Sen. Chuck Grassley (R-Iowa), who has remained neutral in the GOP presidential primary, predicted Friday that if former Massachusetts governor Mitt Romney (R) wins the Iowa caucuses, he will win the presidency.


Is Iowa’s role in the presidential nominating process changing? (REUTERS/Jessica Rinaldi)

Romney has been showing increasing confidence in his chances in the Hawkeye State; on Friday morning, he was joined by New Jersey Gov. Chris Christie (R) at a West Des Moines rally that drew 300 supporters, and his campaign has scheduled a post-caucus rally for Tuesday night in the state rather than in New Hampshire, where Romney maintains a wide lead over his rivals.

Horse race aside, Grassley’s comments on Friday raise an interesting question, and one that has been frequently mulled by observers as the 2012 race has gone on: Is Iowa’s role in the presidential nominating process changing?

While Iowa’s tight grip on its first-in-the-nation status certainly has its share of detractors, the fact remains that the Hawkeye State has been a make-or-break state for many a candidacy.

It’s Iowa that has propelled largely-unknown candidates such as former Arkansas governor Mike Huckabee (R) and then-Sen. Barack Obama (D-Ill.) onto the national stage, and it’s after Iowa that many presidential hopefuls who perform lower than expected have often dropped out, effectively “winnowing the field.”

Three factors have shifted the calculus this time around: Rep. Ron Paul (R-Texas), considered even by members of his own party to be unelectable in the general election, is in a dead heat with Romney for first place in Iowa; most of the GOP field has done less spadework than usual in the state; and the preferences of Iowa caucus-goers have tended to follow the national trends, not the other way around.

In his exchange with Grassley Friday morning, NBC’s Todd raised the issue of whether Iowa’s presidential clout may be at risk.

“If Ron Paul wins the caucuses, are you worried about the future of Iowa as first in the nation?” Todd asked.

Grassley maintained that he was not.

”Absolutely not,” he said. “Because, you know, every caucus season you hear some reason why Iowa should not be first in the nation. But let me assure you, as long as Iowa Republicans and Democrats stick together and as long as New Hampshire Republicans and Democrats stick together, and as long as Iowa and New Hampshire stick together, way into the future you’re going to have Iowa be first in the caucus and you’re going to have New Hampshire being first in the nation primary.”

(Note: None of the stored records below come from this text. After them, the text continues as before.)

DFT results

Task: estimate the PBEsol result for GaInP2 [P3m1].
Answer: compression modulus 73 GPa

Task: estimate the EAM (force field) result for D022 TiAl3 (external pressure of 3 GPa) (remark: doubtful: it relaxed to a cell whose proportions differ from the given one's by over 8%).
Answer: lowest zone-center optical phonon frequency (negative if imaginary) 233.8 cm^-1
First-principles data

Formula & Space group & Method & Result \\
\hline
tetragonal BeHgTe2 & I-42d & strained cells' levels (r2SCAN, without spin-orbit coupling) & deformation potential constant E$_1$ for electrons 3.1 eV \\
Y$_4$Ti$_3$O$_{12}$ & P1, triclinic & DFT (r2SCAN) & r2SCAN high-frequency relative permittivity 4.68 \\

DFT results

DFT-r2SCAN run on Ta2V4O9 (P-3c1) finished: B_0 = 181 GPa
DFT-r2SCAN run on Sc10Zr5Ru10Ag9Si (I4) finished: B_0 = 125 GPa
r²SCAN+rVV10 run on NaSiSe2 (P-1) finished: B_0 = 20 GPa
DFT-r2SCAN run on ordered Hf0.25Ti0.75N (I4/mmm) finished: B_0 = 287 GPa
r²SCAN+rVV10 run on Ti12N13 (P-3m1) finished: B_0 = 297 GPa
DFT-r2SCAN run on ZnSiSe (Pmn21) finished: B_0 = 71 GPa
DFT-r2SCAN run on ZrNbGa2Al2 (C2/m) finished: B_0 = 122 GPa
DFT (LDA) run on ordered Zr0.5Ti0.5C (R-3m) finished: B_0 = 260 GPa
Simulation summary

Crystal; Case; Theory; Remark; Result
N on O's site in amorphous In-Zn oxide (In:Zn = 1:3); at an O site originally bonded to Zn at 1.95 Å, Zn at 2.00 Å, Zn at 2.03 Å, In at 2.05 Å; HSE06 (relaxed in HSE06); "a learned potential made the glass; not checked against measurements, and a related check on crystals missed; the RPA puts such levels lower in energy; one site in one model"; (+/−) thermodynamic transition level below the conduction band edge 0.76 eV
gaseous CuI; name: copper monoiodide; ωB97M-V//ωB97X-D3(BJ); -; "I 5p contribution to the hole orbital after ionisation without geometry relaxation 92 %; Cu 3d contribution to the hole orbital after ionisation without geometry relaxation 7 %; √⟨r²⟩ of the orbital emptied upon vertical ionization 1.6 Å"
a-Ga-Zn-O (cation ratio Ga:Zn = 1:1); "O atom (bonded to 4 Zn; 3.20 Å from the defect) at an O vacancy holding one H (charge -1; as H on metal; the missing O was bonded to 2 Ga and 2 Zn; nearest metals Ga at 1.3 Å, Zn at 1.8 Å, Zn at 2.1 Å, Zn at 3.2 Å and Zn at 3.4 Å)"; DFT-r2SCAN; "such values missed their lab check; a learned potential made the glass; metals trap two of the electrons, and in HSE06 such forms are almost never as stable as charge +1"; "¹⁷O C_Q 0.92 MHz; quadrupolar asymmetry parameter ηQ 0.80"
gas-phase DI process e⁻ + SiF(OH)2 → 2e⁻ + SiF(OH)⁺ + OH; -; CCSD(T)//ωB97X-D3(BJ); not checked against measurements; thermodynamic threshold (T = 0 K) 13.29 eV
DFT results

## tetragonal Y5PdZn4 (#123)
r2SCAN results
density of states at the Fermi level: 0.77 per eV per atom

## orthorhombic TiCoCu (#63)
r2SCAN results
net spin moment: 0.0 Bohr magnetons per atom

## orthorhombic K3TaSe4 (#62)
r²SCAN+rVV10 results
average volume per atom: 32 Å³ per atom

## trigonal CaAt2 (#164)
r²SCAN+rVV10 shifted to the HSE06 gap results
direct-transition absorption onset at α = 1 × 10⁴ cm⁻¹: 3.96 eV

Still, while the past few months have painted a very different picture of Iowa than in previous presidential races, former Pennsylvania senator Rick Santorum’s surge in the final days of the contest – and make no mistake, it is a surge – represents something of a return to the state’s traditional role, giving a boost to a candidate who had yet to enjoy a national platform and who had toiled for months to build a ground game in the state.

Whether the caucuses have changed – and whether that change is a fleeting or a longer-lasting one – remains an open question.